Information at a Glance
For more detailed information about working with N-gram Dictionary Builder, see Test Corpus Parsing.
Input
A corpus of documents represented as a data set with one row per document and at least one column of text. You can select the column with the text to analyze from the Text Column parameter.
Configuration
Parameter | Description |
---|---|
Notes | Any notes or helpful information about this operator's parameter settings. When you enter content in the Notes field, a yellow asterisk is displayed on the operator. |
Text Column | Select the column with the text of each document. |
Maximum Size of N-Gram | Must be 1, 2 (the default), or 3 (Unigrams, Bigrams, or Trigrams). |
Case Insensitive | If yes (the default), all words in corpus are considered lowercase, so "Fish" and "fish" would be considered the same token. |
Use Sentence Tokenization |
|
Use Stemming |
Stemming means reducing the forms of a word to a single word. For example: "swims", "swimmer", and "swimming" would all be parsed into the token "swim". Stemming is its own complicated subfield of linguistics, so for simplicity, we use the Porter Stemmer from apache.open.nlp. |
Filter Stop Words |
Stop words are words that are very common or not useful for the analysis; for example, "a", "the", and "that". You can specify your own list of stop words in the Stop Words File parameter, or use our default list of stop words here. |
Stop Words File | If left at the default value, a standard set of stop words is used.
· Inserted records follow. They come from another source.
The Seebeck coefficient S is the mean entropy that a carrier takes with it, over its charge. It depends on how the time between collisions changes with energy, and not on its size, so with few carriers, all of one kind, the bands nearly settle it. Rigid bands are filled to each doping. Two simple models show how much it hangs on the scattering: one time for all carriers, and a rate in proportion to the density of states, as sound waves give. σ/τ is the conductivity for each second of that one time. A mean S is tr(σS)/tr σ, in which each direction counts by its conductivity, so off-diagonal terms can put it outside the three entries shown. The second model's rate can turn the sign of S, which is that model's doing and no prediction. Where heat excites about as many carriers as the doping gives, electrons and holes cancel in S, which then hangs on the gap and on the ratio of their times.

The Seebeck coefficient of Zn3Ag2As2O9 (S17) from its bands alone, for grains side by side. Solid lines give every carrier the same time between collisions, and dotted ones a rate of scattering in proportion to the density of states. Where the carriers are too heavy for bands, the values are only formal.

With holes, which are too heavy for band transport, so that these are formal values, BoltzTraP2's sums give the following, with S in μV/K:

| T (K) | Net doping per cm³ | Fermi level into the band (eV) | S xx | S yy | S zz | Mean S | Mean S in the second model | σ/τ (S/(m s)) |
| --- | --- | --- | --- | --- | --- | --- | --- | --- |
| 300 | 10¹⁷ | −0.234 | +873 | +875 | +879 | +875 | +852 | 7.89×10¹³ |
| 300 | 3×10¹⁷ | −0.205 | +779 | +780 | +784 | +780 | +757 | 2.37×10¹⁴ |
| 300 | 10¹⁸ | −0.174 | +675 | +677 | +680 | +676 | +654 | 7.89×10¹⁴ |
| 300 | 3×10¹⁸ | −0.146 | +580 | +582 | +586 | +582 | +559 | 2.36×10¹⁵ |
| 300 | 10¹⁹ | −0.114 | +476 | +478 | +482 | +478 | +455 | 7.85×10¹⁵ |
| 300 | 3×10¹⁹ | −0.086 | +382 | +383 | +387 | +383 | +360 | 2.33×10¹⁶ |
| 300 | 10²⁰ | −0.054 | +278 | +278 | +283 | +278 | +257 | 7.49×10¹⁶ |
| 300 | 3×10²⁰ | −0.023 | +182 | +179 | +187 | +182 | +163 | 2.03×10¹⁷ |
| 300 | 10²¹ | +0.018 | +82 | +61 | +85 | +74 | +67 | 4.65×10¹⁷ |
| 600 | 10¹⁷ | −0.505 | +945 | +921 | +944 | +934 | +927 | 4.04×10¹³ |
| 600 | 3×10¹⁷ | −0.448 | +850 | +826 | +849 | +840 | +832 | 1.21×10¹⁴ |
| 600 | 10¹⁸ | −0.386 | +747 | +723 | +745 | +736 | +729 | 4.03×10¹⁴ |
| 600 | 3×10¹⁸ | −0.329 | +652 | +628 | +651 | +641 | +634 | 1.21×10¹⁵ |
| 600 | 10¹⁹ | −0.267 | +548 | +524 | +547 | +538 | +530 | 4.02×10¹⁵ |
| 600 | 3×10¹⁹ | −0.209 | +454 | +429 | +452 | +443 | +436 | 1.20×10¹⁶ |
| 600 | 10²⁰ | −0.146 | +350 | +325 | +349 | +339 | +332 | 3.93×10¹⁶ |
| 600 | 3×10²⁰ | −0.086 | +257 | +230 | +255 | +245 | +239 | 1.12×10¹⁷ |
| 600 | 10²¹ | −0.013 | +158 | +124 | +154 | +144 | +142 | 3.14×10¹⁷ |
| 900 | 10¹⁷ | −0.788 | +979 | +953 | +974 | +967 | +963 | 2.81×10¹³ |
| 900 | 3×10¹⁷ | −0.702 | +884 | +859 | +879 | +873 | +869 | 8.42×10¹³ |
| 900 | 10¹⁸ | −0.609 | +780 | +755 | +776 | +769 | +765 | 2.81×10¹⁴ |
| 900 | 3×10¹⁸ | −0.524 | +686 | +660 | +681 | +674 | +670 | 8.42×10¹⁴ |
| 900 | 10¹⁹ | −0.430 | +582 | +556 | +577 | +570 | +567 | 2.80×10¹⁵ |
| 900 | 3×10¹⁹ | −0.345 | +487 | +462 | +483 | +476 | +472 | 8.38×10¹⁵ |
| 900 | 10²⁰ | −0.250 | +384 | +358 | +379 | +372 | +368 | 2.76×10¹⁶ |
| 900 | 3×10²⁰ | −0.162 | +289 | +263 | +284 | +277 | +274 | 8.00×10¹⁶ |
| 900 | 10²¹ | −0.057 | +186 | +158 | +180 | +174 | +172 | 2.38×10¹⁷ |

With four different tenths of the k-points left out of the fit, the mean S at 300 K and 10¹⁹ holes per cm³ is +477.9, +476.6, +478.0 and +475.2.

With electrons, BoltzTraP2's sums give the following, with S in μV/K:

| T (K) | Net doping per cm³ | Fermi level into the band (eV) | S xx | S yy | S zz | Mean S | Mean S in the second model | σ/τ (S/(m s)) |
| --- | --- | --- | --- | --- | --- | --- | --- | --- |
| 300 | 10¹⁷ | −0.096 | −535 | −537 | −536 | −536 | −485 | 9.19×10¹⁵ |
| 300 | 3×10¹⁷ | −0.067 | −441 | −442 | −442 | −442 | −391 | 2.76×10¹⁶ |
| 300 | 10¹⁸ | −0.035 | −339 | −340 | −339 | −339 | −290 | 9.17×10¹⁶ |
| 300 | 3×10¹⁸ | −0.002 | −248 | −249 | −248 | −248 | −203 | 2.74×10¹⁷ |
| 300 | 10¹⁹ | +0.044 | −156 | −157 | −156 | −156 | −117 | 9.06×10¹⁷ |
| 300 | 3×10¹⁹ | +0.109 | −88 | −88 | −88 | −88 | −57 | 2.64×10¹⁸ |
| 300 | 10²⁰ | +0.242 | −43 | −43 | −45 | −44 | −22 | 7.89×10¹⁸ |
| 300 | 3×10²⁰ | +0.468 | −23 | −29 | −27 | −27 | −18 | 2.22×10¹⁹ |
| 600 | 10¹⁷ | −0.248 | −626 | −627 | −627 | −627 | −575 | 8.78×10¹⁵ |
| 600 | 3×10¹⁷ | −0.191 | −531 | −532 | −532 | −532 | −481 | 2.63×10¹⁶ |
| 600 | 10¹⁸ | −0.127 | −428 | −429 | −429 | −429 | −378 | 8.77×10¹⁶ |
| 600 | 3×10¹⁸ | −0.068 | −335 | −336 | −336 | −335 | −285 | 2.63×10¹⁷ |
| 600 | 10¹⁹ | +0.004 | −236 | −237 | −237 | −236 | −188 | 8.67×10¹⁷ |
| 600 | 3×10¹⁹ | +0.088 | −153 | −154 | −155 | −154 | −109 | 2.53×10¹⁸ |
| 600 | 10²⁰ | +0.231 | −84 | −87 | −89 | −87 | −50 | 7.81×10¹⁸ |
| 600 | 3×10²⁰ | +0.464 | −46 | −54 | −51 | −51 | −34 | 2.22×10¹⁹ |
| 900 | 10¹⁷ | −0.422 | −681 | −684 | −684 | −683 | −628 | 8.40×10¹⁵ |
| 900 | 3×10¹⁷ | −0.336 | −586 | −589 | −590 | −588 | −533 | 2.52×10¹⁶ |
| 900 | 10¹⁸ | −0.242 | −483 | −486 | −486 | −485 | −430 | 8.39×10¹⁶ |
| 900 | 3×10¹⁸ | −0.155 | −389 | −392 | −392 | −391 | −337 | 2.51×10¹⁷ |
| 900 | 10¹⁹ | −0.054 | −288 | −291 | −292 | −290 | −237 | 8.31×10¹⁷ |
| 900 | 3×10¹⁹ | +0.053 | −200 | −205 | −205 | −203 | −152 | 2.45×10¹⁸ |
| 900 | 10²⁰ | +0.214 | −119 | −126 | −126 | −124 | −81 | 7.73×10¹⁸ |
| 900 | 3×10²⁰ | +0.456 | −68 | −76 | −69 | −71 | −46 | 2.21×10¹⁹ |

With four different tenths of the k-points left out of the fit, the mean S at 300 K and 10¹⁹ electrons per cm³ is −155.9, −155.8, −155.8 and −155.9.

### Limits

The error bar on a Seebeck coefficient from the bands alone is its largest change when a tenth of the k-points is left out of the fit. That covers the sampling alone, and not the functional or the model. Spin–orbit coupling is left out of S17, though heavy elements make up much of a band edge in the run that relaxed the cell, so that side's mass is uncertain. No power factor is given for holes. The holes' conductivity mass is over 3 electron masses, so they would go only about an atomic spacing between collisions, and band transport doesn't describe them. No power factor is given for electrons. It would need the static permittivity and the elastic constants of this cell from DFT. The holes are so heavy that they may hop, and the Seebeck coefficient of a band then doesn't apply. The bands are taken as rigid, and as they are at 0 K. Whether the crystal can be doped so far, or survives these temperatures, isn't decided here.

You can find this list
here.
Otherwise, choose a file that contains a list of stop words. This list must be one word per line and should be small enough to fit in memory. |
Output Directory | The location to store the output files. |
Output Name | The name to contain the results. |
Overwrite Output | Specifies whether to delete existing data at that path. |
Advanced Spark Settings Automatic Optimization |
|
Outputs
- Visual Output
-
Three sections are displayed after the operator is run:
- Dictionary
- A table that shows the first preview of the n-gram dictionary generated by the operator and passed on to future operators.
- Corpus Statistics
- Shows aggregate counts for number of documents, n-grams, and unique tokens found, as shown in the following example.
- Summary
- Contains some information about which parameters were selected and where the results were stored. Use this information to navigate to the full results data set.
Additional Notes
The data output of this operator is written to HDFS as a delimited file, but is not recognized by Team Studio as a tabular data set. This is because it is a special n-gram dictionary type that is only recognized by the Text Featurizer operator.
Although you cannot connect a transformation operator such as Summary Statistics to this operator directly, you can go to the location of the results on HDFS (specified in the Summary tab of the results pane), drag the file(s) onto your workflow, and use that as input to other Team Studio operators. However, keep in mind that, if you use this method, the files might be stored in multiple parts.